Tuesday, September 03, 2013

Actual Emails: TL;DR: Stop using varchar(max)

Wrote this email recently to a crew of developers who were shooting themselves in the foot with a database rich in varchar(max) data types.

Hey folks-
TL;DR: Stop using varchar(max). We’re not storing books.
We need to review and avoid the varchar(max) data type in our tables. Here’s a short treatise as to why.
In SQL Server, varchar(max) is intended to replace the old text data type, which was different from varchar(n) because it was designed to store massive amounts of data.  Massive being greater than 8000 characters, and all the way up to 2gb worth of data. That’s what the varchar(max), varbinary(max), and nvarchar(max) data types are optimized for – HUGE blocks of data in a single cell. We should only use it if we're actually intending to store massive text and use the fulltext indexing engine (a completely separate and specific topic for text blocks).
This is an oversimplification, but varchar(max) is designed to store data differently, and specially for large text blocks. It appears to behave the same as a varchar(n) field, and that’s deceptive when we are throwing 100-200 characters in each row field.
The big drawbacks biting us right now about varchar(max) have to do with indexing, and this is regardless of how much data is actually in a varchar(max) field. A varchar(max) column can’t be the key of a nonclustered index, even if it never stores more than 8000 characters, and can’t have ONLINE index maintenance performed.  As a result, it is generally a giant pain for indexing, a pain you only want to put up with if you absolutely have to.
Furthermore, we’re doing ourselves a disservice for performance, straight up. Unless you’re storing books, (max) hurts performance. Check out this blog post: http://rusanu.com/2010/03/22/performance-comparison-of-varcharmax-vs-varcharn/ 
In short, varchar(max) is burdensome overkill for our datasets.
So here’s the solution… Change varchar(max) to varchar(n), where n is an generous but appropriate number for that column’s data. If Excel creates varchar(max) columns for us when performing a data import wizard, change them to varchar(8000), which is the highest number you can assign to a varchar field.  Or better yet, once the data is in SQL, use this simple syntax to find out the max length of a column and then pad it.
For example: select MAX(LEN([yourcolumn])) from yourtable 
Problem is, our SSIS packages are all very picky about the data types and will break if we just change the data types. So, after making these table changes, you’ll need to open your SSIS package, open the data flow destination or other object, hit OK to apply the new metadata, save and deploy it again. No actual changes necessary.
This all came up because we have data quality issues with the fields Foo and Bar. Both of those columns are varchar(max). I’m dumping the varchar(max) data into temp tables with varchar(200) to get the queries to return in a reasonable amount of time. 
Let me know if you have any questions!

I like to use the word treatise to prepare my audience for verbosity.


Anonymous said...

The author is giving good advice--but misses one critical point.

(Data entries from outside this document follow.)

Task: estimate the ML-r²SCAN result for Mo49Co33Y18 amorphous alloy (at.%) (remark: a learned potential made the glass).
Answer: energy of formation ΔE_f 0.25 eV/atom

Task: estimate the ML-HSE06 result for TlBiSnO6 [P312, trigonal].
Answer: estimated E_g 0.95 eV

Q: What does ML-RPBE give for the (0001) surface of Sc9Ni2Ge26 [P-3m1]?
A: The ΔE_N (RPBE) is 0.46 eV.

Q: What does ML-r2SCAN+rVV10 with HSE06 band edges give for V(110) in contact with KTaO3(110)?
A: The n-type Schottky barrier is -0.35 eV.

Q: What does ML-HSE06 + spin-orbit coupling give for an In0.5Al0.4375Ga0.0625As/InAs1−xPx (x = 0.6875) heterostructure on a (001) InP substrate (remark: this method failed a lab check)?
A: The VBO (In0.5Al0.4375Ga0.0625As − InAs0.3125P0.6875) is 0.01 eV.

Task: estimate the ML-HSE06 result for Li2TiSnTe4 [Pmn2_1, orthorhombic].
Answer: estimated E_g 1.21 eV

Task: estimate the ML-r2SCAN+rVV10 result for Bi(0001) in contact with Mo2N(001) (remark: this method failed a lab check).
Answer: work of separation 1.31 J/m^2

Q: What does ML-HSE06 + spin-orbit coupling give for a ZnxCd1−xSe (x = 0.25)/In0.125Al0.875As0.125P0.0625Sb0.8125 heterostructure on a (001) ZnTe substrate (remark: this method failed a lab check)?
A: The CBO (In0.125Al0.875As0.125P0.0625Sb0.8125 − Zn0.25Cd0.75Se) is 1.11 eV.

Task: estimate the ML-r²SCAN result for Tl2Ce4O11 [P2_1/c, monoclinic] (remark: without LO-TO splitting).
Answer: highest optical phonon frequency at Γ 662 1/cm

Q: What does ML-HSE06 give for an Y2NiSiO6(100) slab [Cmc2_1, orthorhombic] (from the bulk band edges)?
A: The E_vac − E_VBM is 6.20 eV.

Task: estimate the ML-HSE06 + spin-orbit coupling result for a Si1−xGex (x = 0.28125)/AlP heterostructure on a (001) GaAs substrate (remark: this method failed a lab check).
Answer: VBO (Si0.71875Ge0.28125 − AlP) 0.95 eV

Task: estimate the ML-r2SCAN+rVV10 with HSE06 band edges result for O replacing As in Cd2GeSiAs4 [I-4, tetragonal] (remark: further charges may be stable).
Answer: transition level ε(0/+) measured from the VBM 0.43 eV

Task: estimate the ML-DD-RSH-CAM with spin-orbit coupling result for BaCa2La6Se12 [P-1, triclinic].
Answer: estimated E_g 2.67 eV

Task: estimate the ML-HSE06 result for Ni on Mg's site in MgCd2ZnSe4 [I-4] (remark: further charges may be stable).
Answer: transition level ε(-/0) measured from the VBM 2.01 eV

Task: estimate the ML-r²SCAN result for a neutral vacancy on the O sublattice in VNO5 [C2/c, monoclinic] (O-rich limit).
Answer: energy of formation 0.82 eV

Task: estimate the ML-r2SCAN+rVV10 result for a film of trigonal TiTe2(0001) on cubic BaO(100) (remark: this method failed a lab check).
Answer: work of separation 0.45 J/m^2

Task: estimate the ML-r²SCAN result for a dilute Ag impurity in Zr [P6_3/mmc, hexagonal].
Answer: dissolution energy from the elemental solute 0.29 eV

Q: What does ML-r2SCAN+rVV10 give for a-Ta3Te97 (at.%) (remark: a learned potential made the glass)?
A: The mass density (ρ) is 5.79 g/cc.

Q: What does ML-r2SCAN+rVV10 with HSE06 band edges give for V(110) in contact with Si-terminated La2SiO5(010)?
A: The n-type Schottky barrier is 1.66 eV.

Task: estimate the ML-r2SCAN+U result for BaSr2Mn2O7 [I4/mmm, tetragonal].
Answer: G-modulus 88 GPa

Q: What does ML-r²SCAN give for a neutral Ag vacancy in Ba3Ag9Au2 [Immm] (Ag-rich)?
A: The energy of formation is 0.47 eV.

Q: What does ML-r2SCAN+rVV10 give for CdIn2O4 [I-4, tetragonal]?
A: The G-modulus is 17.8 GPa.

Task: estimate the ML model of the study of a defect (r2SCAN, against HSE06's band edges) result for Ga replacing Zn in ZnGeP2 [I-42d, tetragonal] (remark: further charges may be stable).
Answer: ΔE_f of the defect at midgap under optimal growth conditions for its formation 0.33 eV

Task: estimate the ML-r²SCAN result for V3Mo2In [P4/mmm].
Answer: heat of formation -0.05 eV/atom

Task: estimate the ML-DD-RSH-CAM result for Bi on Ba's site in BaZnAsF [P4/nmm] (remark: further charges may be stable).
Answer: transition level ε(-/0) measured from the VBM 1.43 eV

Task: estimate the ML-r2SCAN+rVV10 with HSE06 band edges result for an Os(0001) contact to BiOBr monolayer (remark: this method failed a lab check).
Answer: n-type Schottky barrier -0.36 eV

Task: estimate the ML-r2SCAN+rVV10 result for a-Hf0.81Y0.19O0.91N0.66 (remark: a learned potential made the glass).
Answer: Young's modulus E 151 GPa

Q: What does ML-HSE06 give for GaTlP2 [P-4m2]?
A: The ε_inf is 11.3.

Task: estimate the ML-r2SCAN+D3 result for a-Ge17As46S37 (at.%) (remark: a learned potential made the glass).
Answer: estimated bandgap without tail states 1.64 eV

Q: What does ML-r2SCAN+U give for Ba2MnO4 [I4_1/acd, tetragonal] (temp. 300 K)?
A: The lattice thermal conductivity without isotope scattering is 5.1 W/m-K.

Q: What does ML-HSE06 give for Rb2MnV2O7 [P42/mnm]?
A: The estimated E_g is 3.71 eV.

What do you do when a field is intended to hold comments? Sure, 95% of comments will never even approach 8k in size, but what about the 10% that do (cumulative comments over time that need to be accessed and stored as a single reference and not rows of comments).

I only use varchar(max) for comments and notes, things I don't intend to index and that are rarely if ever the target of a WHERE clause.

Thing is, you never know when you create a comment field if it's going to exceed 8k.

Usually you don't need varchar(max). But when you do nothing else is acceptable.

Anonymous said...

Set a reasonable limit on the comment field that tells them how many characters they have remaining.

Anonymous said...

"(cumulative comments over time that need to be accessed and stored as a single reference and not rows of comments)." What creates this "need"? Why can't comments be in a one to many table that may even include a date stamp field? You may get one or two frustrated users who have to add a continuation record to their novella comments, but that's better than frustrating most of your users with the spinning hula-hoop when they try to do anything with the comment field.

Anonymous said...

Um, math? If I have a table with 105% of the rows being comments, I'm in some kind of alternate universe where three parellel lines join at right angles to form a perfect square and it smells like the color seven.

/close sarcasm

From what I've seen on comment boards of all kinds, a reasonable comment need never exceed 8k characters (not includeing code samples, of course).